From the Editor Emeritus / John F. Fink
First of two columns on the Our Father
(Fourteenth in a series)
I need two columns to discuss the Our Father, and even that won’t be sufficient.
St. Thomas Aquinas called the Our Father “the most perfect of prayers” because “in it we ask, not only for all the things we can rightly desire, but also in the sequence that they should be desired. This prayer not only teaches us to ask for things, but also in what order we should desire them.”
St. Augustine wrote: “Run though all the words of the holy prayers [in Scripture], and I do not think that you will find anything in them that is not contained and included in the Lord’s Prayer.”
It is called the Lord’s Prayer, of course, because Jesus taught it to us, so we shouldn’t be surprised that it’s the perfect prayer.
When Jesus taught it to his disciples, it was new. The Jews, of course, never called God “Father,” much less “our Father.” It was Jesus, who was God the Son, who not only revealed the Father to us but also taught us that we could have an intimate relationship to him as we do (hopefully) to our human father. Furthermore, when we pray to the Father we also adore and glorify God the Son and the Holy Spirit since the Trinity is consubstantial and indivisible.
When we pray “who art in heaven,” we are not referring to a place but to God’s majesty. St. Augustine wrote, “ ‘Our Father who art in heaven’ is rightly understood to mean that God is in the hearts of the just, as in his holy temple.”

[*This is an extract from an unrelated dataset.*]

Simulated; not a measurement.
{"series": "Guests making the same hops into vacancies of amorphous Co₅₅W₄₅: hop 2, between sites of W", "what_changes": "the guest", "about": "These values are gathered from the members' own records, and the series may have further members that aren't given here. A pair of members is compared in the methods that have both. The methods disagree on it if two put it in opposite orders, each by more than any stated margin, and it's otherwise too close to tell if one is within that margin. Signs are counted likewise. A percentage is null where the mean size is within the margin. Agreement between methods doesn't show that they're right.", "quantities": [{"quantity": "the energy of putting the guest on that site, against both elements, in eV", "methods_and_checks": ["Plane-wave PAW DFT, on paths that a learned potential proposed, in cells of 100 to 120 atoms that learned potentials quenched. The other methods are single points on them, and PBEsol's and RPBE's are scaled to their own volumes. This missed its check. In 14 cases in glasses of metals alone, changes between guests in the main method's mean activation over the host's own atom were set against those in measured activation energies of diffusion (Hahn et al., 1987; Dörner and Mehrer, 1991; Sharma et al., 1994; Faupel et al., 2003). They were off by a mean of 0.28 eV, or 99% of their measured size, and 3 of the 6 over 0.3 eV had the right sign. No barrier, binding, substitution energy or vacancy's energy was checked by itself. Sites differ, and one guest's barriers in one host scatter by a median 60% of their mean."], "members": [{"member": "Li"}, {"member": "B"}, {"member": "Na"}, {"member": "Mg"}, {"member": "Al"}, {"member": "Si"}, {"member": "P"}, {"member": "K"}, {"member": "Ti"}, {"member": "V"}, {"member": "Cr"}, {"member": "Mn"}, {"member": "Fe"}, {"member": "Co"}, {"member": "Ni"}, {"member": "Cu"}, {"member": "Zn"}, {"member": "Ga"}, {"member": "Ge"}, {"member": "Zr"}, {"member": "Nb"}, {"member": "Mo"}, {"member": "Ru"}, {"member": "Rh"}, {"member": "Ag"}, {"member": "Sn"}, {"member": "La"}, {"member": "Ta"}, {"member": "Ir"}, {"member": "Pt"}, {"member": "Au"}]}, {"quantity": "the guest's binding to the vacancy, positive where they attract, in eV", "methods_and_checks": ["Plane-wave PAW DFT, on paths that a learned potential proposed, in cells of 100 to 120 atoms that learned potentials quenched. The other methods are single points on them, and PBEsol's and RPBE's are scaled to their own volumes. This missed its check. In 14 cases in glasses of metals alone, changes between guests in the main method's mean activation over the host's own atom were set against those in measured activation energies of diffusion (Hahn et al., 1987; Dörner and Mehrer, 1991; Sharma et al., 1994; Faupel et al., 2003). They were off by a mean of 0.28 eV, or 99% of their measured size, and 3 of the 6 over 0.3 eV had the right sign. No barrier, binding, substitution energy or vacancy's energy was checked by itself. Sites differ, and one guest's barriers in one host scatter by a median 60% of their mean."], "members": [{"member": "Li"}, {"member": "B", "note": "Its record lists a doubt."}, {"member": "Na"}, {"member": "Mg", "note": "The pair falls from its start with hardly any barrier, so that is no resting place."}, {"member": "Al"}, {"member": "Si"}, {"member": "P"}, {"member": "K"}, {"member": "Ti"}, {"member": "V"}, {"member": "Cr"}, {"member": "Mn"}, {"member": "Fe"}, {"member": "Co"}, {"member": "Ni"}, {"member": "Cu"}, {"member": "Zn"}, {"member": "Ga"}, {"member": "Ge"}, {"member": "Zr"}, {"member": "Nb"}, {"member": "Mo"}, {"member": "Ru"}, {"member": "Rh"}, {"member": "Ag"}, {"member": "Sn"}, {"member": "La"}, {"member": "Ta"}, {"member": "Ir"}, {"member": "Pt"}, {"member": "Au"}]}, {"quantity": "the hop's barrier, in eV", "methods_and_checks": ["Plane-wave PAW DFT, on paths that a learned potential proposed, in cells of 100 to 120 atoms that learned potentials quenched. The other methods are single points on them, and PBEsol's and RPBE's are scaled to their own volumes. This missed its check. In 14 cases in glasses of metals alone, changes between guests in the main method's mean activation over the host's own atom were set against those in measured activation energies of diffusion (Hahn et al., 1987; Dörner and Mehrer, 1991; Sharma et al., 1994; Faupel et al., 2003). They were off by a mean of 0.28 eV, or 99% of their measured size, and 3 of the 6 over 0.3 eV had the right sign. No barrier, binding, substitution energy or vacancy's energy was checked by itself. Sites differ, and one guest's barriers in one host scatter by a median 60% of their mean."], "members": [{"member": "Li"}, {"member": "B", "note": "Its band didn't settle on a saddle."}, {"member": "Na", "note": "From both sites the guest relaxed to within 1 Å of one place, so it makes no hop between them."}, {"member": "Mg"}, {"member": "Al"}, {"member": "Si"}, {"member": "P"}, {"member": "K", "note": "From both sites the guest relaxed to within 1 Å of one place, so it makes no hop between them."}, {"member": "Ti"}, {"member": "V"}, {"member": "Cr"}, {"member": "Mn"}, {"member": "Fe"}, {"member": "Co"}, {"member": "Ni"}, {"member": "Cu"}, {"member": "Zn"}, {"member": "Ga"}, {"member": "Ge"}, {"member": "Zr", "note": "From both sites the guest relaxed to within 1 Å of one place, so it makes no hop between them."}, {"member": "Nb"}, {"member": "Mo"}, {"member": "Ru"}, {"member": "Rh"}, {"member": "Ag"}, {"member": "Sn"}, {"member": "La", "note": "From both sites the guest relaxed to within 1 Å of one place, so it makes no hop between them."}, {"member": "Ta"}, {"member": "W"}, {"member": "Ir"}, {"member": "Pt"}, {"member": "Au"}]}, {"quantity": "the energy of forming the vacancy beside the guest and making the hop, over that for the host's own atom, in eV", "methods_and_checks": ["Plane-wave PAW DFT, on paths that a learned potential proposed, in cells of 100 to 120 atoms that learned potentials quenched. The other methods are single points on them, and PBEsol's and RPBE's are scaled to their own volumes. This missed its check. In 14 cases in glasses of metals alone, changes between guests in the main method's mean activation over the host's own atom were set against those in measured activation energies of diffusion (Hahn et al., 1987; Dörner and Mehrer, 1991; Sharma et al., 1994; Faupel et al., 2003). They were off by a mean of 0.28 eV, or 99% of their measured size, and 3 of the 6 over 0.3 eV had the right sign. No barrier, binding, substitution energy or vacancy's energy was checked by itself. Sites differ, and one guest's barriers in one host scatter by a median 60% of their mean."], "members": [{"member": "Li"}, {"member": "B", "note": "Its band didn't settle on a saddle."}, {"member": "Na", "note": "From both sites the guest relaxed to within 1 Å of one place, so it makes no hop between them."}, {"member": "Mg"}, {"member": "Al"}, {"member": "Si"}, {"member": "P"}, {"member": "K", "note": "From both sites the guest relaxed to within 1 Å of one place, so it makes no hop between them."}, {"member": "Ti"}, {"member": "V"}, {"member": "Cr"}, {"member": "Mn"}, {"member": "Fe"}, {"member": "Co"}, {"member": "Ni"}, {"member": "Cu"}, {"member": "Zn"}, {"member": "Ga"}, {"member": "Ge"}, {"member": "Zr", "note": "From both sites the guest relaxed to within 1 Å of one place, so it makes no hop between them."}, {"member": "Nb"}, {"member": "Mo"}, {"member": "Ru"}, {"member": "Rh"}, {"member": "Ag"}, {"member": "Sn"}, {"member": "La", "note": "From both sites the guest relaxed to within 1 Å of one place, so it makes no hop between them."}, {"member": "Ta"}, {"member": "Ir"}, {"member": "Pt"}, {"member": "Au"}]}]}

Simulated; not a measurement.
{"formula": "ScAgSn", "space_group": "P-62m", "property": "Mössbauer parameters", "of": {"nucleus": "119Sn"}, "method": {"name": "r²SCAN", "program": "dft", "known_error": "In our tests its isomer shifts missed 27 measured ones by 0.12 mm/s on average, and its splittings were typically a quarter off, and too large for tin(II)."}, "notes": ["The parameters are for atoms at rest. Velocities are for the γ ray of 23.87 keV. The splitting has the sign of eQVzz, for the excited level's tabulated quadrupole moment Q of −132 mb (Stone, IAEA, INDC(NDS)-0833, 2021). A site's number counts its element's sites in the structure's order.", "The isomer shift is against CaSnO₃ or SnO₂, from the density at the nucleus by a straight line that is fitted to the measured shifts of 27 sites. How well it ranks similar crystals hasn't been tested.", "Spin–orbit coupling is left out, which can move the gradients at and beside Sn. In our tests it moved some heavy elements' by next to nothing, and Bi's in Bi₂Se₃ by over half.", "The remaining notes are on the crystal's structure and ground state.", "A real form can lie above another if it is made at high pressure or temperature. DFT can also misrank two forms, as r²SCAN puts rutile above anatase, and hcp Co above bcc."], "caution": "The crystal's structure or ground state is in some doubt; see the notes after the results.", "structure": {"cell": {"a": 7.152, "c": 4.328}, "sites": [["Sc", "3f", 0.4316, 0, 0], ["Ag", "3g", 0.7524, 0, 0.5], ["Sn", "1a", 0, 0, 0], ["Sn", "2d", "1/3", "2/3", 0.5]], "relaxed_in": "r²SCAN", "starting_structure": "a calculated one from the Materials Project"}, "values": {"sites": {"Sn1": {"isomer_shift_mm_per_s": 1.67, "quadrupole_splitting_mm_per_s": -0.08, "Vzz_1e21_V_per_m2": 0.94, "asymmetry": 0, "Vzz_axis": "along c"}, "Sn2": {"isomer_shift_mm_per_s": 1.69, "quadrupole_splitting_mm_per_s": 0.62, "Vzz_1e21_V_per_m2": -7.51, "asymmetry": 0, "Vzz_axis": "along c"}}, "mean_isomer_shift_mm_per_s": 1.68}, "ground_state": {"method": "r²SCAN", "program": "dft", "energy_above_hull_meV_per_atom": 8, "magnetic_order": "none"}, "notes_on_the_results": {"notes": ["By Löwdin's projections, Sn1's valence shell holds 1.51 s and 3.63 p electrons, of which the p orbital along the axis of Vzz holds 1.21 electrons, and the two across it 1.21 each on average; Sn2's valence shell holds 1.45 s and 3.59 p electrons, of which the p orbital along the axis of Vzz holds 1.23 electrons, and the two across it 1.18 each on average. These counts move charge from anions to cations, so they compare only between sites with like neighbours, and to about 0.03 electron. In our tests an imbalance of under 0.2 electron followed the gradient poorly. In a few test crystals an s electron was worth about +3.6 mm/s of shift, and a p electron −0.4.", "The remaining notes are on the crystal's structure and ground state.", "The crystal lies 8 meV per atom above another structure of this formula, one built by analogy with a form of LuAgSn, in space group P6_3mc."]}, "run_times": {"this_property": ["r²SCAN single point with electric field gradients (9 atoms, 2,736 k-points): 19 s on 16 vCPUs (AMD EPYC).", "r²SCAN single point with electric field gradients (9 atoms, 1,215 k-points): 58 s on 4 vCPUs (Intel Xeon).", "r²SCAN single point (9 atoms, 588 k-points): 32 s on 4 vCPUs (AMD EPYC).", "Together these used 11 vCPU-minutes."]}}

The Catechism of the Catholic Church says, “When the Church prays ‘our Father who art in heaven,’ she is professing that we are the People of God, already seated ‘with him in the heavenly places in Christ Jesus’ ” (#2796).
The catechism also tells us that, after addressing God and thereby placing ourselves in his presence, we pray seven petitions. “The first three, more theological,” it says, “draw us toward the glory of the Father; the last four, as ways toward him, commend our wretchedness to his grace.”
The first of the three theological “petitions” don’t seem like petitions to me. “Hallowed be thy name” seems more as though we are praising God for his holiness, recognizing that his name is holy. The catechism teaches us, though, that “this petition is here taught to us by Jesus as an optative: a petition, a desire, and an expectation in which God and man are involved” (#2807).
We are asking, in effect, that the name of God should be made holy in us through our actions. St. Peter Chrysologus, one of the doctors of the Church, reminded us that “God’s name is blessed when we live well, but is blasphemed when we live wickedly.”
We then pray, “Thy kingdom come.” Although the Kingdom of God has been coming since the Last Supper and is in our midst in the Eucharist, this petition refers primarily to the final coming of the reign of God after Christ’s return.